» **Extract provided**:
Tuesday, July 31, 2007

The Totally Mundane

Truth be told, only 2% of restoring an old house is glitz & glamour. The rest is totally mundane....the kind of stuff you can file under "when will I stop discovering crap like this!" I sometimes hesitate to even post about this kind of stuff for fear of boring the snot out of blog readers.

There has been a quiet rustling in a exterior wall in my living room for a couple of years. It actually was probably there when I moved in; the previous owner was less than truthful in her disclosures, I have discovered.

I've never really been able to tell if it is something outside in the downspout.....or something that has been able to work it's way into the concrete block of the foundation. I never got too alarmed by it because there was never any threat that it would get into my house, there was never any chewing noise, and it always disappeared when I tried to pay attention and figure out where is was coming from. Nevertheless, I have spent quite a few hours caulking the eaves and windows in this area hoping to eliminate this little guest.

» **Tasks to perform**:
(1) In the blog post, what share of restoring an old house is glitz and glamour?
(2) List every reason the blog post gives for why the writer never got too alarmed by the rustling in the wall.

» **Supplied entries**:

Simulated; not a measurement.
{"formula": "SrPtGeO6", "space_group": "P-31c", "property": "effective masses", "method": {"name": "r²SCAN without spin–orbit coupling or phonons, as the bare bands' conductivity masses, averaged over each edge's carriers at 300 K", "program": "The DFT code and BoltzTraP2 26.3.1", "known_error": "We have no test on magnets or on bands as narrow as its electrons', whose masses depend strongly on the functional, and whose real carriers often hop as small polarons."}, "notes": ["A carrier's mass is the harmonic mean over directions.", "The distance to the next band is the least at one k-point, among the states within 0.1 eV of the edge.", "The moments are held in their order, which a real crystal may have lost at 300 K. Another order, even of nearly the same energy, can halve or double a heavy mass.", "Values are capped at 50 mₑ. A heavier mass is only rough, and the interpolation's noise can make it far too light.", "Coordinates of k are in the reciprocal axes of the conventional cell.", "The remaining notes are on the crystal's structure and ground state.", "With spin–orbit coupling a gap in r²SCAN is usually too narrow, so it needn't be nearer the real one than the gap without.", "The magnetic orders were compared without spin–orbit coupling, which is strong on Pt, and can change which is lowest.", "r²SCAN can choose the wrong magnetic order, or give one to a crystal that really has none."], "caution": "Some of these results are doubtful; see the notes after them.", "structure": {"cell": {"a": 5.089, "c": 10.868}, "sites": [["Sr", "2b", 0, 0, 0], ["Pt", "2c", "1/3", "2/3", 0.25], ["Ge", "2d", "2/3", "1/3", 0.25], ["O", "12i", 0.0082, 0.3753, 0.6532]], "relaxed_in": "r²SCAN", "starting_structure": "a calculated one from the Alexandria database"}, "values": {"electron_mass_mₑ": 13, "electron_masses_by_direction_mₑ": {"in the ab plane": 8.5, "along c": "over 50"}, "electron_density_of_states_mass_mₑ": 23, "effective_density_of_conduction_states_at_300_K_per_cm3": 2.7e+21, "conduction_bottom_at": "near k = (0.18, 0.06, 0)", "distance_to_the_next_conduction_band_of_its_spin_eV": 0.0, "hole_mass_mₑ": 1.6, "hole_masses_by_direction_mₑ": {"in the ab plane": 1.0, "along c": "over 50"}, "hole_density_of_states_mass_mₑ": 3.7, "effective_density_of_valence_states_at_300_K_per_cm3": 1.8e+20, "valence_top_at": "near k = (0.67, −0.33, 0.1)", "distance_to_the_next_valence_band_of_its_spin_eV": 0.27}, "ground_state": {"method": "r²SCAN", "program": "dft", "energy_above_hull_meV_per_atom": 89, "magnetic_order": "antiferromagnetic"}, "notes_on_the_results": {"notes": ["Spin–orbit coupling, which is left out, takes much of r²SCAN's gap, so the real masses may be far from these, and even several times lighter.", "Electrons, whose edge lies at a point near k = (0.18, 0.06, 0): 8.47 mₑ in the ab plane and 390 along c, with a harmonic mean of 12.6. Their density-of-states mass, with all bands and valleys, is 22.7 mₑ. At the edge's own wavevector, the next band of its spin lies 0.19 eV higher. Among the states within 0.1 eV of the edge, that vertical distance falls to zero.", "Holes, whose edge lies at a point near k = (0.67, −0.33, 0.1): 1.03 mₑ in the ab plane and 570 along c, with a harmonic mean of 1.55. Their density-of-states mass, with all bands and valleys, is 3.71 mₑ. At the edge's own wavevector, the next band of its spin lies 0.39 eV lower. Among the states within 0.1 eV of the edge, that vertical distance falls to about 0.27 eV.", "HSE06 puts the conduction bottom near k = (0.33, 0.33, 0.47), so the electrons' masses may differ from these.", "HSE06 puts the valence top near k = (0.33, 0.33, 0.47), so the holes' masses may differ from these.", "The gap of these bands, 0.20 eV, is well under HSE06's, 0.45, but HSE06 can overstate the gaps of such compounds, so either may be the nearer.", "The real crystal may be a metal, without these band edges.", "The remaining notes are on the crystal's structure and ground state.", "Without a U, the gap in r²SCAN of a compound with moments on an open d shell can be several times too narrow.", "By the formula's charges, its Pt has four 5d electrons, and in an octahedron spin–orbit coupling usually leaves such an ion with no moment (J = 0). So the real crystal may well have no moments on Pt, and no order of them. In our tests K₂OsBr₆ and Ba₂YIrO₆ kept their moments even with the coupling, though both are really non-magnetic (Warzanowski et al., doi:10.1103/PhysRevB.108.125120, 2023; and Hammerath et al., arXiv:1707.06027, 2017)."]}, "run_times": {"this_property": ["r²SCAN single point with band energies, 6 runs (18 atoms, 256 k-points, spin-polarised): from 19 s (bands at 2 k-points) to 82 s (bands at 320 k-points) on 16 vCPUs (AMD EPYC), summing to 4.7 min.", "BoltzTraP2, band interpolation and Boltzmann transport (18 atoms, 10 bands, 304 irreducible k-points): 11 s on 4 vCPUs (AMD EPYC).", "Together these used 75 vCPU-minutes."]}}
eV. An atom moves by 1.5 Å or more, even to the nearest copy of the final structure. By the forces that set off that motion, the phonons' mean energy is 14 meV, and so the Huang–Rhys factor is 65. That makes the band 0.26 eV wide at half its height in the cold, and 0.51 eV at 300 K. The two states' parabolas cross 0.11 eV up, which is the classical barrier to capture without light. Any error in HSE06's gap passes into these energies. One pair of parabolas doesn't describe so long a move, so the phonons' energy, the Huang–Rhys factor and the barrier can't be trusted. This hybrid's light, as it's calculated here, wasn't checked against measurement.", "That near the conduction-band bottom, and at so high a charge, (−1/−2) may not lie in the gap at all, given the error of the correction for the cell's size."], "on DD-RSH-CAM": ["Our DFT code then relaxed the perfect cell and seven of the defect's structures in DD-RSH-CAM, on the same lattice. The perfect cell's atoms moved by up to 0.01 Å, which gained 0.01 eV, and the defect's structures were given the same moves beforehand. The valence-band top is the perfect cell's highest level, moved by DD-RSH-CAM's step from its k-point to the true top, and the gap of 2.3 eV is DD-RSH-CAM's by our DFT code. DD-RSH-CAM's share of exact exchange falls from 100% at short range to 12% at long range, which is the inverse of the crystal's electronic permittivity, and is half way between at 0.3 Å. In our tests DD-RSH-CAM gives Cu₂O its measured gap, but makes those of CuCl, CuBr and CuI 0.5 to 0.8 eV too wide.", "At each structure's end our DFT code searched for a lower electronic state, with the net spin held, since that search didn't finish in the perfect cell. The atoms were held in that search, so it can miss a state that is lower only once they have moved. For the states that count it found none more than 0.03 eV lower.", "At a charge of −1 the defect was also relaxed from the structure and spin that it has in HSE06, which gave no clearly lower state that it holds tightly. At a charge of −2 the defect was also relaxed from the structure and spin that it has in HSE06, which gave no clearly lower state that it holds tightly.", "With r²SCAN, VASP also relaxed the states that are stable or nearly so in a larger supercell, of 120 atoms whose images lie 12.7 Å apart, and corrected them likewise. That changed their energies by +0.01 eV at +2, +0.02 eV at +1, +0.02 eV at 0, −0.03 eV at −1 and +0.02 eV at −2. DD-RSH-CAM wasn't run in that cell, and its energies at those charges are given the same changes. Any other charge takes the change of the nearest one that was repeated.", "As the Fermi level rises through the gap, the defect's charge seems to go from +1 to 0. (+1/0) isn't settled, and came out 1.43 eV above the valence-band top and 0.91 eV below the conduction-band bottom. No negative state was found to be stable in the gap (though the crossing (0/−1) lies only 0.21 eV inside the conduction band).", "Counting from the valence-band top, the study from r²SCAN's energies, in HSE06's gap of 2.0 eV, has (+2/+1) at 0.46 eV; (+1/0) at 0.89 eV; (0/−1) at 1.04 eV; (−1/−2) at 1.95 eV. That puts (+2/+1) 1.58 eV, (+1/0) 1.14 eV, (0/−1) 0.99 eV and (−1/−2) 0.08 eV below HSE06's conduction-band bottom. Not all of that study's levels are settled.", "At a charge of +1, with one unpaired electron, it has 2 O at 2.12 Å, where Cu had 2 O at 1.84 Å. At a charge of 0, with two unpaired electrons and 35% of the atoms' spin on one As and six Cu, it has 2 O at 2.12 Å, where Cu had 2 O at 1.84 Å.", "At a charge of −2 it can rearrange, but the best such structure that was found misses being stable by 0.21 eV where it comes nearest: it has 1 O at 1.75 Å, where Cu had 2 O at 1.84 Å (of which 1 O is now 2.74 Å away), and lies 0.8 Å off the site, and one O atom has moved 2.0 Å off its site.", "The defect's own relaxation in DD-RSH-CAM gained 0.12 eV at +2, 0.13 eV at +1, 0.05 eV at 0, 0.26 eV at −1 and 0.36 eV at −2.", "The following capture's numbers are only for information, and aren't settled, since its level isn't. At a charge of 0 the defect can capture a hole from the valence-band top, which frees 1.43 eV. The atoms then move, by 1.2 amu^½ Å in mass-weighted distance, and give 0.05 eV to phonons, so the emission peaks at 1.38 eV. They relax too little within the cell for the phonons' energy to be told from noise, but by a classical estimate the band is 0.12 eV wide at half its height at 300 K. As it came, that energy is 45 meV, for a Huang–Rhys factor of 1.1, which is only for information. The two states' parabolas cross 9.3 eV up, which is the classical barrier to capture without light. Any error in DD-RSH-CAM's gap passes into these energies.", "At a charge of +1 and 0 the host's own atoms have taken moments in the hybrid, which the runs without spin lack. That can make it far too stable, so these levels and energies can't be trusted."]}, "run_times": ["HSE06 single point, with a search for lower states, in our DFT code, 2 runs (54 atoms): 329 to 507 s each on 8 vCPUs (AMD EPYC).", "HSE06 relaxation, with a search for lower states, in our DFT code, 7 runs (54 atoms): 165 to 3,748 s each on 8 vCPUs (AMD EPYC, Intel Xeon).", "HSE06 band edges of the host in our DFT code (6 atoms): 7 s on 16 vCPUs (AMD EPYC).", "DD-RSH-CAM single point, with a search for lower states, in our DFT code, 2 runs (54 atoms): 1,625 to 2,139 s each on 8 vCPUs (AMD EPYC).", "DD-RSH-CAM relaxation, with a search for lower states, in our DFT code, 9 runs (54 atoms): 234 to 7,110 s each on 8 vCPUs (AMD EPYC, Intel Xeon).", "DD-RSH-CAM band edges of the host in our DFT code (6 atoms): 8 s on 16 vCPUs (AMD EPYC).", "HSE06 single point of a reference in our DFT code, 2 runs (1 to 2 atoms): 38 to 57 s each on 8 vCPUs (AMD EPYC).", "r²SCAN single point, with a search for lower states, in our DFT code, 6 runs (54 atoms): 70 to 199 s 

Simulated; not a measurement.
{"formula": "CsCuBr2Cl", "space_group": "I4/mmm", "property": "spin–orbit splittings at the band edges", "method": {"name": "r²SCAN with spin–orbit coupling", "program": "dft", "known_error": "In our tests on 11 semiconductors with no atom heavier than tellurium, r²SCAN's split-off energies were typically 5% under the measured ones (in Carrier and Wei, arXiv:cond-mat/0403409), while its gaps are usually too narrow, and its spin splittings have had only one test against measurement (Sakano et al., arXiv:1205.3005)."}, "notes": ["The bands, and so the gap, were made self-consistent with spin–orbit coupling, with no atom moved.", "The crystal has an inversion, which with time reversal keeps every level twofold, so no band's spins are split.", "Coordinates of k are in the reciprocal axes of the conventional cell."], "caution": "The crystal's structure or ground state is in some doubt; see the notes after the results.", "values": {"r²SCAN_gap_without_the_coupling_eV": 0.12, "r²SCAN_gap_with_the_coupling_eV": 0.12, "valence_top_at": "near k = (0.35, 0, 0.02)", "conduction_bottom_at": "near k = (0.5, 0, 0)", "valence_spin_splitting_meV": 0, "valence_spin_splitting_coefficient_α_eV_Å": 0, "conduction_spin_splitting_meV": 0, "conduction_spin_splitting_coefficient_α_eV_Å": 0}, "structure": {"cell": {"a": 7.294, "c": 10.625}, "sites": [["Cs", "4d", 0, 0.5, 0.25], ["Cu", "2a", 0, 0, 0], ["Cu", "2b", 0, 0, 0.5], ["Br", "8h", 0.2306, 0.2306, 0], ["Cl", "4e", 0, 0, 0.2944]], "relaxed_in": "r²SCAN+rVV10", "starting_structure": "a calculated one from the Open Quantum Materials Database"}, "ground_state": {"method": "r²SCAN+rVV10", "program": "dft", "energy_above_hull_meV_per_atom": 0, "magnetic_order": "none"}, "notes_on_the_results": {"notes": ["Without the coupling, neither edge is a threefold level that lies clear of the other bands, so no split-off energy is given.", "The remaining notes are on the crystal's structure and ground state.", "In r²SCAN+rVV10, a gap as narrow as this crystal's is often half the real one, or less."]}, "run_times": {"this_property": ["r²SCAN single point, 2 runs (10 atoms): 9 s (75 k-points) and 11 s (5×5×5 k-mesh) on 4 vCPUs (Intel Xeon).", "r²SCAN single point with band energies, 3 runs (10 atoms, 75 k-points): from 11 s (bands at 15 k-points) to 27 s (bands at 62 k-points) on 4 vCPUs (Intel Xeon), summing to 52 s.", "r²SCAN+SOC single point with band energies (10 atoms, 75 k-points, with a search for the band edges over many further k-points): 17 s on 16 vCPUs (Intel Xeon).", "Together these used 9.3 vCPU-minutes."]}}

» **Numbered answers**:
(1) Only 2%.

(2)
- There was never any threat that it would get into the house.
- There was never any chewing noise.
- It always disappeared when the writer tried to pay attention and figure out where it was coming from.